1941—Williams Bats .406
Ted Williams of the Boston Red Sox finishes the Major League Baseball season with a batting average of .406. He is the last player to bat .400 or better in a season. 1964—Warren Commission Issues Report
The Warren Commission, which had been convened to examine the circumstances of John F. Kennedy's assassination, releases its final report, which concludes that Lee Harvey Oswald, acting alone, killed Kennedy. Today, up to 81% of Americans are troubled by the official account of the assassination. 1934—Queen Mary Launched
The RMS Queen Mary, three-and-a-half years in the making, launches from Clydebank, Scotland. The steamship enters passenger service in May 1936 and sails the North Atlantic Ocean until 1967. Today she is a museum and tourist attraction anchored in Long Beach, U.S.A. 1983—Nuclear Holocaust Averted
Soviet military officer Stanislav Petrov, whose job involves detection of enemy missiles, is warned by Soviet computers that the United States has launched a nuclear missile at Russia.
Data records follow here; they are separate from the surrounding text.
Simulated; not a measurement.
{"formula": "Cs2LiGaP2", "space_group": "Ibam", "property": "band gap", "method": {"name": "HSE06, without phonons or spin–orbit coupling, but for the values that name the coupling", "program": "dft", "known_error": "In our tests on 150 semiconductors to which it gave 1 to 4 eV, HSE06 missed the measured gap by 0.3 eV on average, and was up to about 1 eV too narrow in ionic ones."}, "notes": ["Coordinates of k are in the reciprocal axes of the conventional cell."], "values": {"band_gap_eV": 2.05, "gap_type": "indirect, but nearly direct", "valence_top_at": "zone-boundary point k = (0, 1, 0)", "conduction_bottom_at": "Γ", "least_direct_gap_eV": 2.08, "least_direct_gap_at": "Γ", "band_gap_with_spin_orbit_eV": 2.04}, "structure": {"cell": {"a": 6.286, "b": 16.334, "c": 6.238}, "sites": [["Cs", "8j", 0.2289, 0.1733, 0], ["Li", "4a", 0, 0, 0.25], ["Ga", "4b", 0.5, 0, 0.25], ["P", "8j", 0.2194, 0.4222, 0]], "relaxed_in": "r²SCAN+rVV10", "starting_structure": "a calculated one, made by putting other elements into a structure from the Materials Project or the Crystallography Open Database and relaxing it with the learned potential PET-OMat"}, "ground_state": {"method": "r²SCAN+rVV10", "program": "dft", "energy_above_hull_meV_per_atom": 0, "band_gap_eV": 1.59, "magnetic_order": "none"}, "notes_on_the_results": {"notes": ["The gap with spin–orbit coupling is HSE06's, less the 0.01 eV that the coupling takes from the gap in r²SCAN on this structure."]}, "run_times": {"this_property": ["HSE06 single point with band energies (12 atoms, 32 k-points, bands at 6 k-points): 31 s on 16 vCPUs (Intel Xeon).", "r²SCAN single point, 2 runs (12 atoms): 5 s (32 k-points) and 7 s (120 k-points) on 4 vCPUs (AMD EPYC).", "r²SCAN single point with band energies, 2 runs (12 atoms, 32 k-points): 8 s (bands at 32 k-points) and 12 s (bands at 47 k-points) on 4 vCPUs (AMD EPYC).", "r²SCAN+SOC single point with band energies (12 atoms, 32 k-points, with a search for the band edges over many further k-points): 13 s on 16 vCPUs (Intel Xeon).", "Together these used 14 vCPU-minutes.", "Of these, the runs added for a study of the band edges with spin–orbit coupling (methods run: r²SCAN, r²SCAN+SOC) used 5.6 vCPU-minutes.", "A calculation may also rest on runs that weren't added for it."]}}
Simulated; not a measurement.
{"formula": "Ca3Be6(B3O10)(BO3)2F", "space_group": "P6_3/m", "property": "band gap", "method": {"name": "HSE06, without phonons or spin–orbit coupling, but for the values that name the coupling", "program": "dft"}, "structure": {"cell": {"a": 8.964, "c": 7.74}, "sites": [["Ca", "6h", 0.0476, 0.5106, 0.25], ["Be", "12i", 0.1438, 0.8207, 0.5714], ["B", "4f", "1/3", "2/3", 0.5551], ["B", "6h", 0.0883, 0.8914, 0.25], ["O", "2a", 0, 0, 0.25], ["O", "6h", 0.2886, 0.2336, 0.25], ["O", "12i", 0.0645, 0.2666, 0.0999], ["O", "12i", 0.1757, 0.6584, 0.5566], ["F", "2c", "1/3", "2/3", 0.25]], "relaxed_in": "r²SCAN", "starting_structure": "a measured one from the Crystallography Open Database"}, "values": {"band_gap_eV": 7.73, "gap_type": "direct", "valence_top_at": "M", "conduction_bottom_at": "M", "least_direct_gap_eV": 7.73, "band_gap_with_spin_orbit_eV": 7.73}, "ground_state": {"method": "r²SCAN", "program": "dft", "energy_above_hull_meV_per_atom": 0, "band_gap_eV": 6.47, "magnetic_order": "none"}, "notes_on_the_results": {"notes": ["The valence bands are as high at K, to within 0.01 eV.", "Spin–orbit coupling doesn't change the gap in r²SCAN on this structure, and so is taken not to change HSE06's."], "on_the_method": {"known_error": "In our tests on 19 crystals other than halides to which it gave over 6 eV, HSE06 missed the measured gap, mostly an edge of absorption, by 0.65 eV on average, and was usually too narrow."}}, "run_times": {"this_property": ["HSE06 single point with band energies (62 atoms, 3×3×3 k-mesh, bands at 4 k-points): 50 s on 16 vCPUs (AMD EPYC).", "r²SCAN+SOC single point with band energies (62 atoms, 3×3×3 k-mesh, with a search for the band edges over many further k-points): 32 s on 16 vCPUs (AMD EPYC).", "Together these used 22 vCPU-minutes.", "Of these, the runs added for a study of the band edges with spin–orbit coupling (methods run: r²SCAN+SOC) used 8.5 vCPU-minutes.", "A calculation may also rest on runs that weren't added for it."]}}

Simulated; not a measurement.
{"formula": "La3Co7B2", "space_group": "C2/m", "property": "magnetic ground state among collinear orders", "method": {"name": "r²SCAN", "program": "dft", "known_error": "On metals of V to Ni other than oxides and halides in our tests, it told rightly whether a magnet has a net moment or is an antiferromagnet in 82 of 96, made strong magnets' net moments 14% too large on average, and gave moments to 13 of 22 that have no magnetic order. Its competing phases and elements may have used any of our builds. Put on one zero, their energies agreed within 0.13 meV per atom in nine of ten, but about one magnetic run in fifty ended in another state."}, "notes": ["The moments are spins alone, and a site's is that within a sphere whose radius is about 0.4 of its atom's shortest bond.", "A label such as La2 counts that element's sites, in the structure's order.", "Moments that are too large can reverse the polarisation's sign, as they do in iron.", "r²SCAN puts the magnetic metals Cr, Fe and Co too low in energy beside many of their compounds, so one that has been made can seem unstable, most of all where that element is among its competing phases.", "In our tests r²SCAN made most magnetic metals' net moments too large, a few by over half. A weak moment can be several times too large, and even a large one may not be real."], "caution": "Some of these results are doubtful; see the notes after them.", "values": {"magnetic_order": "ferrimagnetic", "kind_of_order_is_decided_in_this_method": true, "net_moment_μB_per_formula_unit": 3.47, "magnetisation_T": 0.24, "site_moments_μB": {"La2": -0.1, "Co1": 1.69, "Co3": 1.06, "Co2": -0.88}, "spin_polarisation_at_fermi_level_percent": -26, "list_of_orders": [{"order": "the ground state's order (spins opposed in 2/3 of the Co–Co pairs at 2.52 Å, 1/3 at 2.59 Å, 2/3 at 2.68 Å and none at 2.78 Å)", "energy_meV_per_magnetic_atom": -14.4}, {"order": "spins opposed in 2/3 of the Co–Co pairs at 2.52 Å, 1/3 at 2.59 Å, none at 2.68 Å and 1/3 at 2.78 Å (0.6 to 1.5 μB on Co)", "energy_meV_per_magnetic_atom": -12.8}, {"order": "spins opposed in none of the Co–Co pairs at 2.52 Å, none at 2.59 Å, 2/3 at 2.68 Å and 2/3 at 2.78 Å", "energy_meV_per_magnetic_atom": -4.0}, {"order": "spins opposed in none of the Co–Co pairs at 2.52 Å, none at 2.59 Å, none at 2.68 Å and all at 2.78 Å", "energy_meV_per_magnetic_atom": -2.9}, {"order": "parallel spins (0.5 to 1.5 μB on Co)", "energy_meV_per_magnetic_atom": 0}]}, "structure": {"cell": {"a": 9.286, "b": 5.143, "c": 7.898, "beta": 115.72}, "sites": [["La", "2a", 0, 0, 0], ["La", "4i", 0.1412, 0, 0.4364], ["Co", "2d", 0, 0.5, 0.5], ["Co", "4i", 0.4375, 0, 0.8089], ["Co", "8j", 0.1771, 0.2591, 0.8007], ["B", "4i", 0.3299, 0, 0.9897]], "relaxed_in": "r²SCAN", "starting_structure": "a guess, made by putting other elements into a known structure and scaling its cell"}, "ground_state": {"method": "r²SCAN", "program": "dft", "energy_above_hull_meV_per_atom": 119}, "notes_on_the_results": {"notes": ["By their coarse meshes of k-points, the list's energies can be several meV off.", "The polarisation is averaged over about 0.1 eV, and is negative since it favours the minority spin.", "The crystal's relaxation began in space group R-3m with 12 atoms in the primitive cell, and didn't keep that symmetry.", "Spins are parallel out to 2.55 Å, and opposed in all of the Co2–Co3 pairs at 2.57 Å and in none of the Co3–Co3 pairs at 2.67 Å.", "This is the lowest state found from 20 collinear starts. The list's distances and energies, per Co, are from rougher runs with fewer k-points, on the structure relaxed from parallel spins. With the two compared states relaxed and with the full k-points, this state lies 25 meV per Co below parallel spins. The list leaves out further states, from +0.6 up."]}}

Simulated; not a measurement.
{"formula": "Ti4CrAl3", "space_group": "P4/mmm", "property": "orbital make-up of the electronic states", "method": {"name": "r²SCAN, with Löwdin's projections of the states", "program": "our DFT code", "known_error": "In our tests on 61 crystals, our DFT code and VASP agreed within 0.05 eV on a centre and 1 point on a share nine times in ten, but another choice of orbitals often changes a share by 10 to 60% of itself, and typically moves a centre by 0.1 eV, or by 0.3 for an early metal's d and 0.7 for a metal's p."}, "notes": ["Our DFT code projects the states on free atoms' orbitals, made orthogonal by Löwdin's method, and our own script averages over energy, so counts and shares are approximate.", "A shell's centre is the mean energy of the middle 80% of its filled states, over all its element's atoms, and its marks are the means around their 10% and 90% points. Its count includes its share of the bonds, so a formally empty shell has one too.", "Energies are from the Fermi level, and states are counted down to −17 eV. A shell may have gaps between its marks, so its centre is a mean and needn't be a level. Weight in a distant band can pull a mark far out, and the centre too.", "Densities of states are of both spins, and are converged to about 5%, except beside narrow peaks and in dips. Those at the Fermi level are averaged over about 0.1 eV, so beside a steep edge they take in its tail.", "The rest of the states lies in shells that aren't named, such as most elements' outer s, or in no orbital, as between the atoms. Most metals' empty p shells aren't projected on, so their neighbours' counts and shares take in part of that weight.", "The remaining notes are on the crystal's structure and ground state.", "r²SCAN puts the magnetic metals Cr, Fe and Co too low in energy beside many of their compounds, so one that has been made can seem unstable, most of all where that element is among its competing phases.", "r²SCAN can give a metal moments that are too large, or that the real one lacks, and can choose the wrong order."], "structure": {"cell": {"a": 3.074, "c": 13.191}, "sites": [["Ti", "2g", 0, 0, 0.1047], ["Ti", "2g", 0, 0, 0.3677], ["Cr", "1c", 0.5, 0.5, 0], ["Al", "1d", 0.5, 0.5, 0.5], ["Al", "2h", 0.5, 0.5, 0.2359]], "relaxed_in": "r²SCAN", "starting_structure": "a calculated one from the Alexandria database"}, "values": {"filled_shells": {"Ti 3d": {"electrons_per_atom": 3.0, "centre_eV": -1.69, "lower_mark_eV": -3.9, "upper_mark_eV": -0.4}, "Cr 3d": {"electrons_per_atom": 5.3, "centre_eV": -1.5, "lower_mark_eV": -2.9, "upper_mark_eV": -0.5}, "Al 3p": {"electrons_per_atom": 2.4, "centre_eV": -3.08, "lower_mark_eV": -6.4, "upper_mark_eV": -1.1}}, "states_at_the_fermi_level_per_eV_per_atom": 0.62, "mean_states_per_eV_per_atom_in_ranges_from_the_fermi_level": {"−1.5 to 0 eV": 0.88, "−0.3 to 0 eV": 0.56, "0 to 0.3 eV": 0.77, "0 to 1.5 eV": 1.11}, "shares_at_the_fermi_level_percent": {"Ti 3d": 76, "Cr 3d": 9, "Al 3p": 8, "the rest": 8}, "states_at_the_fermi_level_per_eV_per_atom_of_its_element": {"Ti 3d": 0.93, "Cr 3d": 0.43, "Al 3p": 0.13}}, "ground_state": {"method": "r²SCAN", "program": "our DFT code", "energy_above_hull_meV_per_atom": 71, "magnetic_order": "ferrimagnetic"}, "notes_on_the_results": {"notes": ["Within 1.5 eV of the Fermi level the density of states, per eV and atom and averaged over about 0.1 eV, is highest (1.63) at +1.35 eV. Within 1.5 eV of the Fermi level it is lowest (0.56) at −0.10 eV."]}, "run_times": {"this_property": ["Our DFT code, r²SCAN single point with density of states (8 atoms, 432 k-points, 2,205-point k-mesh for the density of states, spin-polarised): 27 s on 16 vCPUs (AMD EPYC)."]}}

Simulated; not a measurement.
{"formula": "SrVSeO6", "space_group": "P-31c", "property": "a calculation that gave no result", "of": {"calculation": "magnetocrystalline anisotropy", "settings": {"functional": "r2SCAN", "self-consistent": false}}, "method": {"name": "magnetocrystalline anisotropy, for the crystal as relaxed in r²SCAN", "program": "dft"}, "notes": ["The remaining notes are on the crystal's structure and ground state.", "r²SCAN can choose the wrong magnetic order, or give one to a crystal that really has none."], "caution": "The crystal's structure or ground state is in some doubt; see the notes after the results.", "structure": {"cell": {"a": 4.994, "c": 10.672}, "sites": [["Sr", "2b", 0, 0, 0], ["V", "2c", "1/3", "2/3", 0.25], ["Se", "2d", "2/3", "1/3", 0.25], ["O", "12i", 0.0154, 0.3994, 0.6518]], "relaxed_in": "r²SCAN", "starting_structure": "a calculated one from the Alexandria database"}, "ground_state": {"method": "r²SCAN", "program": "dft", "energy_above_hull_meV_per_atom": 147, "magnetic_order": "antiferromagnetic"}, "notes_on_the_results": {"notes": ["The anisotropy is not settled, since second variation couldn't be solved, and self-consistent runs alone aren't made for an order of so low a symmetry. The finest k-mesh has 32 points, with a smearing of 0.05 eV.", "The remaining notes are on the crystal's structure and ground state.", "Without a U, the gap in r²SCAN of a compound with moments on an open d shell can be several times too narrow."]}, "run_times": {"this_calculation": ["r²SCAN single point with force-theorem magnetic anisotropy, stopped by an error (36 atoms, 32 k-points, spin-polarised): 81 s on 16 vCPUs (AMD EPYC).", "r²SCAN single point (36 atoms, 32 k-points, spin-polarised): 29 s on 16 vCPUs (AMD EPYC).", "pymatgen, Ewald sums of magnetic dipoles: 1 s on 4 vCPUs (AMD EPYC).", "Together these used 29 vCPU-minutes."]}}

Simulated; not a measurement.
{"formula": "RbNa2PO4", "space_group": "I-42m", "property": "Bader charges", "method": {"name": "r²SCAN, with Bader's analysis of the density", "program": "our DFT code", "known_error": "In our tests on over 100 crystals, our DFT code's and VASP's mean charges of an element differed by 0.01 e in the median, and by about 0.3 e at most, in perchlorates, where our DFT code's match a calculation with all the electrons."}, "notes": ["A Bader charge is not an oxidation state: in a salt it's usually smaller, and in an alloy it also counts how the atoms share the space.", "Our own script averages the atoms' charges, and gives any maximum of the density on a bond between two like atoms of a non-metal or metalloid to those atoms.", "The remaining notes are on the crystal's structure and ground state.", "The gap in r²SCAN is typically 20 to 30% too narrow, by our tests."], "structure": {"cell": {"a": 5.64, "c": 7.307}, "sites": [["Rb", "2a", 0, 0, 0], ["Na", "4d", 0, 0.5, 0.25], ["P", "2b", 0, 0, 0.5], ["O", "8i", 0.1594, 0.1594, 0.3782]], "relaxed_in": "r²SCAN", "starting_structure": "a calculated one, made by putting other elements into a structure from the Materials Project or the Crystallography Open Database and relaxing it with the learned potential PET-OMat"}, "values": {"mean_charges_e": {"Rb": 0.85, "Na": 0.88, "P": 3.84, "O": -1.61}, "mean_basin_volumes_Å3": {"Rb": 24.1, "Na": 9.0, "P": 2.9, "O": 17.8}}, "ground_state": {"method": "r²SCAN", "program": "our DFT code", "energy_above_hull_meV_per_atom": 2, "magnetic_order": "none"}, "run_times": {"this_property": ["Our DFT code, r²SCAN single point with Bader charges (8 atoms, 7×7×7 k-mesh): 20 s on 4 vCPUs (Intel Xeon)."]}}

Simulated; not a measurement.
{"formula": "Ag2Te2S", "space_group": "C2/m", "property": "orbital make-up of the electronic states", "method": {"name": "r²SCAN+rVV10, with Löwdin's projections of the states", "program": "our DFT code", "known_error": "In our tests on 61 crystals, our DFT code and VASP agreed within 0.05 eV on a centre and 1 point on a share nine times in ten, but another choice of orbitals often changes a share by 10 to 60% of itself, and typically moves a centre by 0.1 eV, or by 0.3 for an early metal's d and 0.7 for a metal's p."}, "notes": ["Our DFT code projects the states on free atoms' orbitals, made orthogonal by Löwdin's method, and our own script averages over energy, so counts and shares are approximate.", "A shell's centre is the mean energy of the middle 80% of its filled states, over all its element's atoms, and its marks are the means around their 10% and 90% points. Its count includes its share of the bonds, so a formally empty shell has one too.", "Energies are from the Fermi level, and states are counted down to −12 eV, or −17 for Te 5s, Te 5p and S 3p. A shell may have gaps between its marks, so its centre is a mean and needn't be a level. Weight in a distant band can pull a mark far out, and the centre too.", "Densities of states are of both spins, and are converged to about 5%, except beside narrow peaks and in dips. Those at the Fermi level are averaged over about 0.1 eV, so beside a steep edge they take in its tail.", "The rest of the states lies in shells that aren't named, such as most elements' outer s, or in no orbital, as between the atoms. Most metals' empty p shells aren't projected on, so their neighbours' counts and shares take in part of that weight.", "These states are calculated without spin–orbit coupling, which would split Te 5p."], "values": {"filled_shells": {"Ag 4d": {"electrons_per_atom": 9.8, "centre_eV": -4.4, "lower_mark_eV": -5.5, "upper_mark_eV": -2.8}, "Te 5s": {"electrons_per_atom": 1.9, "centre_eV": -11.48, "lower_mark_eV": -13.6, "upper_mark_eV": -7.0}, "Te 5p": {"electrons_per_atom": 4.2, "centre_eV": -3.19, "lower_mark_eV": -6.1, "upper_mark_eV": -0.7}, "S 3p": {"electrons_per_atom": 4.6, "centre_eV": -3.89, "lower_mark_eV": -6.2, "upper_mark_eV": -1.2}}, "states_at_the_fermi_level_per_eV_per_atom": 0.38, "mean_states_per_eV_per_atom_in_ranges_from_the_fermi_level": {"−1.5 to 0 eV": 0.46, "−0.3 to 0 eV": 0.43, "0 to 0.3 eV": 0.37, "0 to 1.5 eV": 0.27}, "shares_at_the_fermi_level_percent": {"Te 5p": 61, "S 3p": 19, "Ag 4d": 13, "Te 5s": 1, "the rest": 5}, "states_at_the_fermi_level_per_eV_per_atom_of_its_element": {"Ag 4d": 0.12, "Te 5s": 0.013, "Te 5p": 0.58, "S 3p": 0.37}}, "structure": {"cell": {"a": 17.486, "b": 4.257, "c": 7.186, "beta": 90.81}, "sites": [["Ag", "4i", 0.0667, 0, 0.1145], ["Ag", "4i", 0.3352, 0, 0.3199], ["Te", "4i", 0.0525, 0, 0.6458], ["Te", "4i", 0.2753, 0, 0.6987], ["S", "4i", 0.3653, 0, 0.9591]], "relaxed_in": "r²SCAN+rVV10", "starting_structure": "a calculated one from the Alexandria database"}, "ground_state": {"method": "r²SCAN+rVV10", "program": "our DFT code", "energy_above_hull_meV_per_atom": 72, "magnetic_order": "none"}, "notes_on_the_results": {"notes": ["Within 1.5 eV of the Fermi level the density of states, per eV and atom and averaged over about 0.1 eV, is highest (0.68) at −1.30 eV. Within 1.5 eV of the Fermi level it is lowest (0.12) at +0.80 eV."]}, "run_times": {"this_property": ["Our DFT code, r²SCAN+rVV10 single point with density of states (10 atoms, 405 k-points, 2,304-point k-mesh for the density of states): 67 s on 16 vCPUs (AMD EPYC)."]}}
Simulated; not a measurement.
{"formula": "CsSbCl6", "space_group": "C2/c", "property": "effective masses", "method": {"name": "r²SCAN+rVV10 without spin–orbit coupling or phonons, as the bare bands' conductivity masses, averaged over each edge's carriers at 300 K", "program": "The DFT code and BoltzTraP2 26.3.1", "known_error": "We have no test on bands as narrow as its holes', whose masses depend strongly on the functional, and whose real carriers often hop as small polarons, while in our tests the electrons' masses of 12 semiconductors were 8% off HSE06's."}, "notes": ["A carrier's mass is the harmonic mean over directions.", "The distance to the next band is the least at one k-point, among the states within 0.1 eV of the edge.", "A density-of-states mass gives the effective density of states at 300 K, and can lie under the conductivity mass where a band isn't parabolic.", "The remaining notes are on the crystal's structure and ground state.", "The gap of a halide in r²SCAN+rVV10 is typically 25 to 35% too narrow, by our tests."], "caution": "The crystal's structure or ground state is in some doubt; see the notes after the results.", "values": {"electron_mass_mₑ": 2.5, "electron_masses_by_direction_mₑ": {"at 4° from the normal to the bc plane": 1.5, "along b": 3.4, "at 4° from c": 4.2}, "electron_density_of_states_mass_mₑ": 2.0, "effective_density_of_conduction_states_at_300_K_per_cm3": 7.3e+19, "conduction_bottom_at": "Γ", "distance_to_the_next_conduction_band_eV": 0.0, "hole_mass_mₑ": 6.8, "hole_masses_by_direction_mₑ": {"at 17° from [101]": 3.8, "along b": 11, "at 17° from [10−1]": 12}, "hole_density_of_states_mass_mₑ": 7.2, "effective_density_of_valence_states_at_300_K_per_cm3": 4.9e+20, "valence_top_at": "Γ", "distance_to_the_next_valence_band_eV": 0.0}, "structure": {"cell": {"a": 12.176, "b": 6.334, "c": 12.263, "beta": 101.98}, "sites": [["Cs", "4e", 0, 0.1126, 0.25], ["Sb", "4c", 0.25, 0.25, 0], ["Cl", "8f", 0.0767, 0.3857, 0.8935], ["Cl", "8f", 0.1528, 0.058, 0.5402], ["Cl", "8f", 0.2142, 0.4186, 0.1638]], "relaxed_in": "r²SCAN+rVV10", "starting_structure": "a calculated one from the Materials Project"}, "ground_state": {"method": "r²SCAN+rVV10", "program": "dft", "energy_above_hull_meV_per_atom": 0, "magnetic_order": "none"}, "notes_on_the_results": {"notes": ["The remaining notes are on the crystal's structure and ground state.", "Learned potentials relaxed some other structures of this formula and put them higher, and DFT didn't calculate them, so one may still be lower."]}, "run_times": {"this_property": ["r²SCAN+rVV10 single point with band energies, 5 runs (16 atoms, 24 k-points): from 13 s (bands at 43 k-points) to 69 s (bands at 320 k-points) on 16 vCPUs (Intel Xeon), summing to 2.6 min.", "BoltzTraP2, band interpolation and Boltzmann transport (16 atoms, 11 bands, 493 irreducible k-points): 6 s on 4 vCPUs (AMD EPYC).", "Together these used 43 vCPU-minutes."]}}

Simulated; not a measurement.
{"formula": "Zr3Co2Ru", "space_group": "P4/mmm", "property": "plasma frequency and Fermi velocity", "method": {"name": "r²SCAN", "program": "The DFT code and BoltzTraP2 26.3.1", "known_error": "In our tests on 28 metals, its plasma frequencies missed the measured ones by 13% in the median and were mostly too high, most of all in the magnets Fe and FeSn, at 1.7 and 2.6 times the measured."}, "notes": ["BoltzTraP2 interpolated the bands from 198 irreducible k-points. The sums over the Fermi surface are at 300 K, without spin–orbit coupling. The plasma frequency is Drude's, unscreened. All electrons are taken to have one mean free path λ, which isn't calculated. Correlations that make electrons heavier are left out.", "These are the figures of the magnetic order that is given, and can change much with that order.", "The remaining notes are on the crystal's structure and ground state.", "r²SCAN puts the magnetic metals Cr, Fe and Co too low in energy beside many of their compounds, so one that has been made can seem unstable, most of all where that element is among its competing phases.", "r²SCAN can give a metal moments that are too large, or that the real one lacks, and can choose the wrong order."], "structure": {"cell": {"a": 3.223, "c": 9.71}, "sites": [["Zr", "1a", 0, 0, 0], ["Zr", "2g", 0, 0, 0.3303], ["Co", "2h", 0.5, 0.5, 0.1663], ["Ru", "1d", 0.5, 0.5, 0.5]], "relaxed_in": "r²SCAN", "starting_structure": "a calculated one from the Alexandria database"}, "values": {"plasma_frequency_eV": 4.12, "rms_fermi_velocity_1e5_m_per_s": 5.02, "resistivity_times_mean_free_path_1e-16_ohm_m2": 15.7, "lowest_plasma_frequency_eV": 3.72, "highest_plasma_frequency_eV": 4.31, "resistivity_times_mean_free_path_along_best_axis_1e-16_ohm_m2": 14.5, "resistivity_times_mean_free_path_along_worst_axis_1e-16_ohm_m2": 18.5, "spin_polarisation_of_current_percent": 15}, "ground_state": {"method": "r²SCAN", "program": "dft", "energy_above_hull_meV_per_atom": 6, "magnetic_order": "ferromagnetic"}, "notes_on_the_results": {"notes": ["The plasma frequency is 4.31 eV in the ab plane and 3.72 along c, with a root mean square of 4.12.", "The resistivity times λ is 14.5 × 10⁻¹⁶ Ω m² in the ab plane and 18.5 along c, with a harmonic mean of 15.7.", "The mean plasma frequency is 3.13 eV for the majority spin and 2.68 eV for the minority spin, which add in squares. In these sums the two spins have 0.31 and 0.12 states per eV and atom, with root-mean-square velocities of 4.50 and 6.16 × 10⁵ m/s. With one relaxation time, the current's spin polarisation is 15%, in favour of the majority spin."]}, "run_times": {"this_property": ["r²SCAN single point with band energies, 3 runs (6 atoms, 1,024 k-points, spin-polarised): from 12 s (bands at 84 k-points) to 20 s (bands at 320 k-points) on 16 vCPUs (AMD EPYC), summing to 45 s.", "BoltzTraP2, band interpolation and Boltzmann transport, 2 runs (6 atoms, 11 bands): 11 s (84 irreducible k-points) and 12 s (198 irreducible k-points) on 4 vCPUs (AMD EPYC).", "Together these used 14 vCPU-minutes."]}}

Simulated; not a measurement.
{"formula": "Sr2PtGa3", "space_group": "P-6m2", "property": "Bader charges", "method": {"name": "r²SCAN, with Bader's analysis of the density", "program": "our DFT code", "known_error": "In our tests on over 100 crystals, our DFT code's and VASP's mean charges of an element differed by 0.01 e in the median, and by about 0.3 e at most, in perchlorates, where our DFT code's match a calculation with all the electrons."}, "notes": ["Sites are numbered by element in the order of the structure's list, and are given only where an element's atoms differ by 0.05 e or more.", "A Bader charge is not an oxidation state: in a salt it's usually smaller, and in an alloy it also counts how the atoms share the space.", "Our own script averages the atoms' charges, and gives any maximum of the density on a bond between two like atoms of a non-metal or metalloid to those atoms.", "Electrons between the atoms, as in an electride, count as an atom's unless the density has a maximum there.", "The values leave out spin–orbit coupling."], "structure": {"cell": {"a": 4.308, "c": 9.36}, "sites": [["Sr", "2g", 0, 0, 0.2426], ["Pt", "1c", "1/3", "2/3", 0], ["Ga", "1d", "1/3", "2/3", 0.5], ["Ga", "1e", "2/3", "1/3", 0], ["Ga", "1f", "2/3", "1/3", 0.5]], "relaxed_in": "r²SCAN", "starting_structure": "a calculated one, made by putting other elements into a structure from the Materials Project or the Crystallography Open Database and relaxing it with the learned potential PET-OMat"}, "values": {"mean_charges_e": {"Sr": 1.4, "Pt": -1.54, "Ga": -0.42}, "charges_of_unlike_sites_e": {"Ga1": -0.64, "Ga2": 0.08, "Ga3": -0.7}, "mean_basin_volumes_Å3": {"Sr": 20.2, "Pt": 33.2, "Ga": 25.6}}, "ground_state": {"method": "r²SCAN", "program": "our DFT code", "energy_above_hull_meV_per_atom": 21, "magnetic_order": "none"}, "run_times": {"this_property": ["Our DFT code, r²SCAN single point with Bader charges (6 atoms, 864 k-points): 28 s on 4 vCPUs (AMD EPYC)."]}}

Petrov deviates from procedure, and, instead of informing superiors, decides the detection is a glitch. When the computer warns of four more inbound missiles he decides, under much greater pressure this time, that the detections are also false. Soviet doctrine at the time dictates an immediate and full retaliatory strike, so Petrov's decision to leave his superiors out of the loop very possibly prevents humanity's obliteration. Petrov's actions remain a secret until 1988, but ultimately he is honored at the United Nations.